Directions – The data needs to be returned in full, exactly as it reads.

Data segment –
== Segment start ==
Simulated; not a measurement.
{"formula": "Zr3Ni2Pd2Sb4", "space_group": "Pm", "property": "orbital make-up of the electronic states", "method": {"name": "r²SCAN, with Löwdin's projections of the states", "program": "our DFT code", "known_error": "In our tests on 61 crystals, our DFT code and VASP agreed within 0.05 eV on a centre and 1 point on a share nine times in ten, but another choice of orbitals often changes a share by 10 to 60% of itself, and typically moves a centre by 0.1 eV, or by 0.3 for an early metal's d and 0.7 for a metal's p."}, "notes": ["Our DFT code projects the states on free atoms' orbitals, made orthogonal by Löwdin's method, and our own script averages over energy, so counts and shares are approximate.", "A shell's centre is the mean energy of the middle 80% of its filled states, over all its element's atoms, and its marks are the means around their 10% and 90% points. Its count includes its share of the bonds, so a formally empty shell has one too.", "Energies are from the Fermi level, and states are counted down to −12 eV, or −17 for Zr 4d, Sb 5s and Sb 5p. A shell may have gaps between its marks, so its centre is a mean and needn't be a level. Weight in a distant band can pull a mark far out, and the centre too.", "Densities of states are of both spins, and are converged to about 5%, except beside narrow peaks and in dips. Those at the Fermi level are averaged over about 0.1 eV, so beside a steep edge they take in its tail.", "The rest of the states lies in shells that aren't named, such as most elements' outer s, or in no orbital, as between the atoms. Most metals' empty p shells aren't projected on, so their neighbours' counts and shares take in part of that weight.", "These states are calculated without spin–orbit coupling, which would split Sb 5p."], "structure": {"cell": {"a": 6.915, "b": 4.145, "c": 7.688, "beta": 90.27}, "sites": [["Zr", "1a", 0, 0, 0], ["Zr", "1a", 0.477, 0, 0.9081], ["Zr", "1b", 0.5398, 0.5, 0.4968], ["Ni", "1a", 0.4023, 0, 0.2594], ["Ni", "1b", 0.623, 0.5, 0.1438], ["Pd", "1a", 0.8624, 0, 0.6337], ["Pd", "1b", 0.1738, 0.5, 0.7726], ["Sb", "1a", 0.2512, 0, 0.5667], ["Sb", "1a", 0.7736, 0, 0.3017], ["Sb", "1b", 0.2551, 0.5, 0.128], ["Sb", "1b", 0.7614, 0.5, 0.8313]], "relaxed_in": "r²SCAN", "starting_structure": "a calculated one from the Open Quantum Materials Database"}, "values": {"filled_shells": {"Zr 4d": {"electrons_per_atom": 3.1, "centre_eV": -2.6, "lower_mark_eV": -6.6, "upper_mark_eV": -0.7}, "Ni 3d": {"electrons_per_atom": 8.9, "centre_eV": -2.22, "lower_mark_eV": -3.7, "upper_mark_eV": -1.0}, "Pd 4d": {"electrons_per_atom": 9.3, "centre_eV": -3.57, "lower_mark_eV": -5.1, "upper_mark_eV": -1.9}, "Sb 5s": {"electrons_per_atom": 1.5, "centre_eV": -10.35, "lower_mark_eV": -11.3, "upper_mark_eV": -6.3}, "Sb 5p": {"electrons_per_atom": 3.6, "centre_eV": -3.77, "lower_mark_eV": -5.8, "upper_mark_eV": -1.2}}, "states_at_the_fermi_level_per_eV_per_atom": 0.29, "mean_states_per_eV_per_atom_in_ranges_from_the_fermi_level": {"−1.5 to 0 eV": 0.61, "−0.3 to 0 eV": 0.19, "0 to 0.3 eV": 0.53, "0 to 1.5 eV": 0.58}, "shares_at_the_fermi_level_percent": {"Zr 4d": 50, "Ni 3d": 19, "Sb 5p": 15, "Pd 4d": 8, "Sb 5s": 2, "the rest": 5}, "states_at_the_fermi_level_per_eV_per_atom_of_its_element": {"Zr 4d": 0.53, "Ni 3d": 0.31, "Pd 4d": 0.13, "Sb 5s": 0.012, "Sb 5p": 0.12}}, "ground_state": {"method": "r²SCAN", "program": "our DFT code", "energy_above_hull_meV_per_atom": 108, "magnetic_order": "none"}, "notes_on_the_results": {"notes": ["Within 1.5 eV of the Fermi level the density of states, per eV and atom and averaged over about 0.1 eV, is highest (1.20) at −0.75 eV. It stays above half of that from −1.03 to −0.58 eV. Within 1.5 eV of the Fermi level it is lowest (0.18) at −0.30 eV."]}, "run_times": {"this_property": ["Our DFT code, r²SCAN single point with density of states (11 atoms, 225 k-points, 1,440-point k-mesh for the density of states): 2.3 min on 16 vCPUs (AMD EPYC)."]}}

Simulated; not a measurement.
{"formula": "HfTaFe2", "space_group": "P4/mmm", "property": "Bader charges", "method": {"name": "r²SCAN, with Bader's analysis of the density", "program": "our DFT code", "known_error": "In our tests on over 100 crystals, our DFT code's and VASP's mean charges of an element differed by 0.01 e in the median, and by about 0.3 e at most, in perchlorates, where our DFT code's match a calculation with all the electrons."}, "notes": ["A Bader charge is not an oxidation state: in a salt it's usually smaller, and in an alloy it also counts how the atoms share the space.", "Our own script averages the atoms' charges, and gives any maximum of the density on a bond between two like atoms of a non-metal or metalloid to those atoms.", "Electrons between the atoms, as in an electride, count as an atom's unless the density has a maximum there.", "The values leave out spin–orbit coupling.", "The remaining notes are on the crystal's structure and ground state.", "r²SCAN puts the magnetic metals Cr, Fe and Co too low in energy beside many of their compounds, so one that has been made can seem unstable, most of all where that element is among its competing phases.", "r²SCAN can give a metal moments that are too large, or that the real one lacks, and can choose the wrong order."], "values": {"mean_charges_e": {"Hf": 1.31, "Ta": 0.71, "Fe": -1.01}, "mean_basin_volumes_Å3": {"Hf": 13.3, "Ta": 15.6, "Fe": 15.3}}, "structure": {"cell": {"a": 4.415, "c": 3.047}, "sites": [["Hf", "1a", 0, 0, 0], ["Ta", "1c", 0.5, 0.5, 0], ["Fe", "2e", 0, 0.5, 0.5]], "relaxed_in": "r²SCAN", "starting_structure": "a calculated one from the Alexandria database"}, "ground_state": {"method": "r²SCAN", "program": "our DFT code", "energy_above_hull_meV_per_atom": 118, "magnetic_order": "antiferromagnetic"}, "run_times": {"this_property": ["Our DFT code, r²SCAN single point with Bader charges (8 atoms, 1,792 k-points, spin-polarised): 35 s on 16 vCPUs (AMD EPYC)."]}}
== Segment end ==
Solution for this problem –
Simulated; not a measurement.
{"formula": "Zr3Ni2Pd2Sb4", "space_group": "Pm", "property": "orbital make-up of the electronic states", "method": {"name": "r²SCAN, with Löwdin's projections of the states", "program": "our DFT code", "known_error": "In our tests on 61 crystals, our DFT code and VASP agreed within 0.05 eV on a centre and 1 point on a share nine times in ten, but another choice of orbitals often changes a share by 10 to 60% of itself, and typically moves a centre by 0.1 eV, or by 0.3 for an early metal's d and 0.7 for a metal's p."}, "notes": ["Our DFT code projects the states on free atoms' orbitals, made orthogonal by Löwdin's method, and our own script averages over energy, so counts and shares are approximate.", "A shell's centre is the mean energy of the middle 80% of its filled states, over all its element's atoms, and its marks are the means around their 10% and 90% points. Its count includes its share of the bonds, so a formally empty shell has one too.", "Energies are from the Fermi level, and states are counted down to −12 eV, or −17 for Zr 4d, Sb 5s and Sb 5p. A shell may have gaps between its marks, so its centre is a mean and needn't be a level. Weight in a distant band can pull a mark far out, and the centre too.", "Densities of states are of both spins, and are converged to about 5%, except beside narrow peaks and in dips. Those at the Fermi level are averaged over about 0.1 eV, so beside a steep edge they take in its tail.", "The rest of the states lies in shells that aren't named, such as most elements' outer s, or in no orbital, as between the atoms. Most metals' empty p shells aren't projected on, so their neighbours' counts and shares take in part of that weight.", "These states are calculated without spin–orbit coupling, which would split Sb 5p."], "structure": {"cell": {"a": 6.915, "b": 4.145, "c": 7.688, "beta": 90.27}, "sites": [["Zr", "1a", 0, 0, 0], ["Zr", "1a", 0.477, 0, 0.9081], ["Zr", "1b", 0.5398, 0.5, 0.4968], ["Ni", "1a", 0.4023, 0, 0.2594], ["Ni", "1b", 0.623, 0.5, 0.1438], ["Pd", "1a", 0.8624, 0, 0.6337], ["Pd", "1b", 0.1738, 0.5, 0.7726], ["Sb", "1a", 0.2512, 0, 0.5667], ["Sb", "1a", 0.7736, 0, 0.3017], ["Sb", "1b", 0.2551, 0.5, 0.128], ["Sb", "1b", 0.7614, 0.5, 0.8313]], "relaxed_in": "r²SCAN", "starting_structure": "a calculated one from the Open Quantum Materials Database"}, "values": {"filled_shells": {"Zr 4d": {"electrons_per_atom": 3.1, "centre_eV": -2.6, "lower_mark_eV": -6.6, "upper_mark_eV": -0.7}, "Ni 3d": {"electrons_per_atom": 8.9, "centre_eV": -2.22, "lower_mark_eV": -3.7, "upper_mark_eV": -1.0}, "Pd 4d": {"electrons_per_atom": 9.3, "centre_eV": -3.57, "lower_mark_eV": -5.1, "upper_mark_eV": -1.9}, "Sb 5s": {"electrons_per_atom": 1.5, "centre_eV": -10.35, "lower_mark_eV": -11.3, "upper_mark_eV": -6.3}, "Sb 5p": {"electrons_per_atom": 3.6, "centre_eV": -3.77, "lower_mark_eV": -5.8, "upper_mark_eV": -1.2}}, "states_at_the_fermi_level_per_eV_per_atom": 0.29, "mean_states_per_eV_per_atom_in_ranges_from_the_fermi_level": {"−1.5 to 0 eV": 0.61, "−0.3 to 0 eV": 0.19, "0 to 0.3 eV": 0.53, "0 to 1.5 eV": 0.58}, "shares_at_the_fermi_level_percent": {"Zr 4d": 50, "Ni 3d": 19, "Sb 5p": 15, "Pd 4d": 8, "Sb 5s": 2, "the rest": 5}, "states_at_the_fermi_level_per_eV_per_atom_of_its_element": {"Zr 4d": 0.53, "Ni 3d": 0.31, "Pd 4d": 0.13, "Sb 5s": 0.012, "Sb 5p": 0.12}}, "ground_state": {"method": "r²SCAN", "program": "our DFT code", "energy_above_hull_meV_per_atom": 108, "magnetic_order": "none"}, "notes_on_the_results": {"notes": ["Within 1.5 eV of the Fermi level the density of states, per eV and atom and averaged over about 0.1 eV, is highest (1.20) at −0.75 eV. It stays above half of that from −1.03 to −0.58 eV. Within 1.5 eV of the Fermi level it is lowest (0.18) at −0.30 eV."]}, "run_times": {"this_property": ["Our DFT code, r²SCAN single point with density of states (11 atoms, 225 k-points, 1,440-point k-mesh for the density of states): 2.3 min on 16 vCPUs (AMD EPYC)."]}}

Simulated; not a measurement.
{"formula": "HfTaFe2", "space_group": "P4/mmm", "property": "Bader charges", "method": {"name": "r²SCAN, with Bader's analysis of the density", "program": "our DFT code", "known_error": "In our tests on over 100 crystals, our DFT code's and VASP's mean charges of an element differed by 0.01 e in the median, and by about 0.3 e at most, in perchlorates, where our DFT code's match a calculation with all the electrons."}, "notes": ["A Bader charge is not an oxidation state: in a salt it's usually smaller, and in an alloy it also counts how the atoms share the space.", "Our own script averages the atoms' charges, and gives any maximum of the density on a bond between two like atoms of a non-metal or metalloid to those atoms.", "Electrons between the atoms, as in an electride, count as an atom's unless the density has a maximum there.", "The values leave out spin–orbit coupling.", "The remaining notes are on the crystal's structure and ground state.", "r²SCAN puts the magnetic metals Cr, Fe and Co too low in energy beside many of their compounds, so one that has been made can seem unstable, most of all where that element is among its competing phases.", "r²SCAN can give a metal moments that are too large, or that the real one lacks, and can choose the wrong order."], "values": {"mean_charges_e": {"Hf": 1.31, "Ta": 0.71, "Fe": -1.01}, "mean_basin_volumes_Å3": {"Hf": 13.3, "Ta": 15.6, "Fe": 15.3}}, "structure": {"cell": {"a": 4.415, "c": 3.047}, "sites": [["Hf", "1a", 0, 0, 0], ["Ta", "1c", 0.5, 0.5, 0], ["Fe", "2e", 0, 0.5, 0.5]], "relaxed_in": "r²SCAN", "starting_structure": "a calculated one from the Alexandria database"}, "ground_state": {"method": "r²SCAN", "program": "our DFT code", "energy_above_hull_meV_per_atom": 118, "magnetic_order": "antiferromagnetic"}, "run_times": {"this_property": ["Our DFT code, r²SCAN single point with Bader charges (8 atoms, 1,792 k-points, spin-polarised): 35 s on 16 vCPUs (AMD EPYC)."]}}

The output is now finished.